───── EXERCISE TEXT
Shopee - Price Match Guarantee: Match products with descriptions and images

Machine learning project

CI

Duke University (MIDS) - Spring 2023

Team Members: Suzy Anil, Isha Singh, Alisa Tian, Dingkun Yang


Project Overview

A competitive feature amongst retail platforms is product matching which allows companies to offer products at rates competitive to other retailers selling similar products. There are many methods that combine deep learning and traditional machine learning methods to analyze image and text information to calculate similarity between products, however there is little research comparing the effectiveness of integrating multimodal data (product images and descriptions) under this domain (Łukasik et al., 2021). Here, we compare the performance of both unimodal and multimodal models. We trained separate models for text (SBERT and DistilBERT) and images (ResNet50 and MobileNet); the DistilBERT and ResNet50 models outperform the other two in terms of F1 score and accuracy. The multimodal model used joint embeddings from DistilBERT and MobileNet to predict product labels, which outperformed both unimodal implementations. The integration of product images and titles offer the most useful information to find product matches on a particular platform.

Presentation

Click on the image to watch the presentation

Data

Shopee is the leading e-commerce platform in Southeast Asia and Taiwan; their platform contains products from vendors all over the world, predominantly in Singapore and Indonesia. In 2021, the company launched a Kaggle competition aimed at improving product matching algorithms to optimize their customers’ online shopping experience (Dane et al., 2021).

Link to Data

Data Split

Methods

We used the following methods to train our models:

Results

The following table shows the performance of the models trained on the Shopee dataset. The DistilBERT and ResNet50 models outperform the other two in terms of F1 score and accuracy. The multimodal model used joint embeddings from DistilBERT and MobileNet* to predict product labels , which outperformed both unimodal implementations. The integration of product images and titles offer the most useful information to find product matches on a particular platform.
──────────
**INSTRUCTIONS TO FOLLOW**.
List the four team members named in the Shopee project page.
───── COLLECTED DATA
0.5068, 0.7098], ["O", 0.1685, 0.8421, 0.6612], ["Mg", 0.3859, 0.1181, 0.8165], ["O", 0.9663, 0.0552, 0.7847], ["Hf", 0.1717, 0.0128, 0.6908], ["O", 0.8078, 0.8273, 0.9082], ["N", 0.5054, 0.5264, 0.7754], ["Hf", 0.674, 0.6367, 0.8098], ["O", 0.7714, 0.2881, 0.708], ["O", 0.5146, 0.689, 0.9037], ["O", 0.1698, 0.4695, 0.896], ["O", 0.1734, 0.0035, 0.8445], ["O", 0.5655, 0.2328, 0.8432], ["O", 0.4971, 0.6569, 0.7104], ["Hf", 0.8782, 0.5312, 0.9278], ["O", 0.9825, 0.5654, 0.7245], ["Hf", 0.94, 0.6418, 0.7658], ["Hf", 0.8602, 0.1793, 0.875], ["Hf", 0.4982, 0.703, 0.7552], ["N", 0.0167, 0.6495, 0.8952], ["Mg", 0.3655, 0.5253, 0.8781], ["O", 0.1528, 0.9917, 0.9037], ["O", 0.5122, 0.0011, 0.9617], ["N", 0.4186, 0.9309, 0.8293], ["O", 0.5127, 0.0081, 0.662], ["O", 0.8206, 0.6524, 0.9604], ["O", 0.1539, 0.848, 0.7172], ["O", 0.1686, 0.8301, 0.963], ["Hf", 0.3355, 0.4525, 0.6931], ["O", 0.3434, 0.6794, 0.9617], ["O", 0.9828, 0.4884, 0.7814], ["N", 0.6601, 0.828, 0.9596], ["Hf", 0.2699, 0.7381, 0.8103], ["Hf", 0.8214, 0.826, 0.69], ["Hf", 0.985, 0.329, 0.6858], ["Hf", 0.156, 0.1526, 0.8813], ["Hf", 0.442, 0.3147, 0.7547], ["O", 0.5919, 0.3765, 0.7188], ["O", 0.6542, 0.3288, 0.9616], ["Hf", 0.1085, 0.4573, 0.7545], ["O", 0.9684, 0.2525, 0.7328], ["N", 0.9888, 0.5081, 0.6655], ["Hf", 0.613, 0.9687, 0.8063], ["O", 0.9998, 0.9952, 0.9638], ["O", 0.3377, 0.6916, 0.6629], ["Mg", 0.9561, 0.2255, 0.8095], ["O", 0.3323, 0.1669, 0.9625], ["O", 0.6568, 0.4873, 0.91], ["N", 0.8186, 0.6995, 0.73], ["N", 0.6699, 0.0167, 0.9076], ["Hf", 0.9865, 0.953, 0.8229], ["O", 0.993, 0.9792, 0.6623], ["O", 0.761, 0.5135, 0.7953], ["Hf", 0.4657, 0.3123, 0.9303], ["Hf", 0.8452, 0.8805, 0.7554], ["Mg", 0.1004, 0.1808, 0.7509], ["Hf", 0.8492, 0.9996, 0.9361], ["Hf", 0.0611, 0.5184, 0.8652], ["O", 0.4433, 0.125, 0.7732], ["Hf", 0.1697, 0.84, 0.8788], ["O", 0.008, 0.0004, 0.722], ["O", 0.2551, 0.561, 0.8372], ["O", 0.6677, 0.8351, 0.6615], ["Mg", 0.1646, 0.9872, 0.9465], ["O", 0.3262, 0.2577, 0.799], ["O", 0.7489, 0.1616, 0.7845], ["Hf", 0.7436, 0.1342, 0.7378], ["O", 0.6664, 0.3481, 0.6609], ["N", 0.5099, 0.5299, 0.8401], ["N", 0.8235, 0.6664, 0.6654], ["N", 0.1583, 0.3342, 0.6643], ["Hf", 0.0481, 0.3597, 0.9343], ["N", 0.3592, 0.8669, 0.8952], ["O", 0.0136, 0.1368, 0.8452], ["Hf", 0.1597, 0.6844, 0.6923], ["N", 0.6969, 0.0105, 0.8487], ["O", 0.4853, 0.4893, 0.6613], ["Mg", 0.6875, 0.8304, 0.8736]]}, "definitions": "The barrier for holes is the channel's valence edge less the insulator's, and that for electrons is the insulator's conduction edge less the channel's. By our own rule, the glass's valence edge passes over one filled level for every 20 anions, which in oxides usually puts it 0.2 to 0.7 eV under the highest, and with nitrogen can put it further. Its conduction edge passes over up to as many empty levels that are spread over fewer than ten atoms.", "run_times": ["r²SCAN and HSE06 on the channel's crystal (8 atoms): 8 s on 16 vCPUs (Intel Xeon).", "melt, quench and vibrations of the glass with PET-MAD, 6 runs (103 atoms): 2,665 to 5,043 s each on 4 vCPUs (AMD EPYC).", "r²SCAN relaxation of the glass in the DFT code, 6 runs (103 atoms): 160 to 564 s each on 16 vCPUs (AMD EPYC, Intel Xeon).", "levels of the glass in the DFT code, once with HSE06 and twice with dielectric-dependent PBE0, 6 runs (103 atoms): 505 to 885 s each on 16 vCPUs (AMD EPYC, Intel Xeon).", "melt and quench of the insulator on the channel with PET-MAD, 10 runs (281 atoms): 1,084 to 1,860 s each on 16 vCPUs (AMD EPYC).", "r²SCAN relaxation of the stack in the DFT code, 10 runs (377 atoms): 238 to 1,096 s each on 16 vCPUs (Intel Xeon)."]}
InGaZnO₄, semicore potentials raised In's by 10%, Ga's by 9% and Zn's by 4%. No value here is corrected for that. In five defects' cells with the usual potentials, a cutoff of 600 eV or four k-points moved an element's in r²SCAN by under 1% on average. No larger cell was tried, and no second code has repeated a film. Against seven measured couplings of Zn, Ga and O in crystalline oxides and hydroxides, r²SCAN's median miss was 20%, which misses our bar of 15%, LAK's 20% and HSE06's 18%. r²SCAN's were 20 to 26% too small at three Ga, 43% at the one Zn, and up to 17% too large at three O. With semicore potentials, which we tried afterwards, its median miss was 18%. We found none at In or H, or in a film."], "members": [{"member": "cell 1", "r²SCAN": 17.5, "LAK": 17.6, "HSE06": 18.1, "semicore r²SCAN": 19.1}, {"member": "cell 2", "r²SCAN": 16.2, "LAK": 16.2, "HSE06": 16.8, "semicore r²SCAN": 17.4}, {"member": "cell 3", "r²SCAN": 13.6, "LAK": 13.6, "HSE06": 14.1, "semicore r²SCAN": 14.9}, {"member": "cell 4", "r²SCAN": 15.9, "LAK": 16.0, "HSE06": 16.5, "semicore r²SCAN": 17.3}], "agreement": {"margin": 0.2, "all methods": {"on_each_member's_sign": {"agree": 4, "disagree": 0}, "on_each_pair's_order": {"agree": 5, "disagree": 0, "too_close_to_tell": 1}}, "LAK against r²SCAN": {"on_each_member's_sign": {"agree": 4, "disagree": 0}, "on_each_pair's_order": {"agree": 5, "disagree": 0, "too_close_to_tell": 1}, "mean_difference": 0.05, "mean_absolute_difference_as_percent_of_the_mean_size": 0.3, "mean_absolute_difference_in_changes_between_members_as_percent_of_their_mean_size": 3.3}, "HSE06 against r²SCAN": {"on_each_member's_sign": {"agree": 4, "disagree": 0}, "on_each_pair's_order": {"agree": 6, "disagree": 0}, "mean_difference": 0.575, "mean_absolute_difference_as_percent_of_the_mean_size": 3.6, "mean_absolute_difference_in_changes_between_members_as_percent_of_their_mean_size": 2.5}, "semicore r²SCAN against r²SCAN": {"on_each_member's_sign": {"agree": 4, "disagree": 0}, "on_each_pair's_order": {"agree": 5, "disagree": 0, "too_close_to_tell": 1}, "mean_difference": 1.38, "mean_absolute_difference_as_percent_of_the_mean_size": 8.7, "mean_absolute_difference_in_changes_between_members_as_percent_of_their_mean_size": 10.8}}}, {"quantity": "the mean size of ⁶⁷Zn's C_Q over a cell's atoms, in MHz", "methods_and_checks": ["Plane-wave PAW DFT in VASP 6.6.1, with the potentials In_d, Ga_d_GW, Zn, O and H, at 450 eV, in a periodic amorphous cell of about 72 metal atoms, made self-consistent at the one k-point (¼, ¼, ¼). Each run begins with a rough one in PBEsol, which in a charged cell gives a BRMIX warning, as it starts from neutral atoms. Every run is a single point at a structure that r²SCAN relaxed in our DFT code, in a cell that a learned potential had quenched. r²SCAN and LAK are meta-GGAs, and HSE06 is a screened hybrid. A quadrupole coupling, as NMR sees it, is C_Q = eQV_zz/h, where V_zz is the largest principal value in size of the electric field gradient at the nucleus, with the atoms at rest and no spin. η is that tensor's asymmetry, from 0 to 1, and near 1 the sign of C_Q means little. Q is 2.85783 for ²H, −25.58 for ¹⁷O, 772 for ¹¹⁵In, 107 for ⁷¹Ga and 122 for ⁶⁷Zn, in mb (Pyykkö, Mol. Phys. 116, 1328, 2018), the last good to 8%. The cores are frozen, so their polarisation is left out. Semicore r²SCAN frees the s and p shells under the metals' d shells, with their _sv_GW potentials at 520 eV. In, Ga and Zn count as bonded to O within 2.65, 2.35 and 2.5 Å, and to H within 2.45, 2.2 and 2.25, and H to O within 1.3. Against PySCF's r²SCAN with all electrons in 11 small molecules, the gradients at In, Ga and Zn were on average 10 to 12% too small with the usual potentials, and 2 to 4% with semicore ones, which free the next s and p shells. With either they were about 4% too small at O, and 3% too large at H. In four cells of amorphous InGaZnO₄, semicore potentials raised In's by 10%, Ga's by 9% and Zn's by 4%. No value here is corrected for that. In five defects' cells with the usual potentials, a cutoff of 600 eV or four k-points moved an element's in r²SCAN by under 1% on average. No larger cell was tried, and no second code has repeated a film. Against seven measured couplings of Zn, Ga and O in crystalline oxides and hydroxides, r²SCAN's median miss was 20%, which misses our bar of 15%, LAK's 20% and HSE06's 18%. r²SCAN's were 20 to 26% too small at three Ga, 43% at the one Zn, and up to 17% too large at three O. With semicore potentials, which we tried afterwards, its median miss was 18%. We found none at In or H, or in a film."], "members": [{"member": "cell 1", "r²SCAN": 22.3, "LAK": 22.7, "HSE06": 23.1, "semicore r²SCAN": 23.4}, {"member": "cell 2", "r²SCAN": 30.5, "LAK": 31.0, "HSE06": 30.9, "semicore r²SCAN": 31.6}, {"member": "cell 3", "r²SCAN": 21.7, "LAK": 22.1, "HSE06": 22.0, "semicore r²SCAN": 22.4}, {"member": "cell 4", "r²SCAN": 21.8, "LAK": 22.3, "HSE06": 22.4, "semicore r²SCAN": 22.7}], "agreement": {"margin": 0.2, "all methods": {"on_each_member's_sign": {"agree": 4, "disagree": 0}, "on_each_pair's_order": {"agree": 5, "disagree": 0, "too_close_to_tell": 1}}, "LAK against r²SCAN": {"on_each_member's_sign": {"agree": 4, "disagree": 0}, "on_each_pair's_order": {"agree": 5, "disagree": 0, "too_close_to_tell": 1}, "mean_difference": 0.45, "mean_absolute_difference_as_percent_of_the_mean_size": 1.9, "mean_absolute_difference_in_changes_between_members_as_percent_of_their_mean_size": 1.5}, "HSE06 against r²SCAN": {"on_each_member's_sign": {"agree": 4, "disagree": 0}, "on_each_pair's_order": {"agree": 5, "disagree": 0, "too_close_to_tell": 1}, "mean_difference": 0.525, "mean_absolute_difference_as_percent_of_the_mean_size": 2.2, "mean_absolute_difference_in_changes_between_members_as_percent_of_their_mean_size": 6.3}, "semicore r²SCAN against r²SCAN": {"on_each_member's_sign": {"agree": 4, "disagree": 0}, "on_each_pair's_order": {"agree": 5, "disagree": 0, "too_close_to_tell": 1}, "mean_difference": 0.95, "mean_absolute_difference_as_percent_of_the_mean_size": 3.9, "mean_absolute_difference_in_changes_between_members_as_percent_of_their_mean_size": 5.2}}}, {"quantity": "the mean size of ¹⁷O's C_Q over a cell's atoms, in MHz", "methods_and_checks": ["Plane-wave PAW DFT in VASP 6.6.1, with the potentials In_d, Ga_d_GW, Zn, O and H, at 450 eV, in a periodic amorphous cell of about 72 metal atoms, made self-consistent at the one k-point (¼, ¼, ¼). Each run begins with a rough one in PBEsol, which in a charged cell gives a BRMIX warning, as it starts from neutral atoms. Every run is a single point at a structure that r²SCAN relaxed in our DFT code, in a cell that a learned potential had quenched. r²SCAN and LAK are meta-GGAs, and HSE06 is a screened hybrid. A quadrupole coupling, as NMR sees it, is C_Q = eQV_zz/h, where V_zz is the largest principal value in size of the electric field gradient at the nucleus, with the atoms at rest and no spin. η is that tensor's asymmetry, from 0 to 1, and near 1 the sign of C_Q means little. Q is 2.85783 for ²H, −25.58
──────────
**EXERCISE RESPONSE**.
The four team members are Suzy Anil, Isha Singh, Alisa Tian and Dingkun Yang.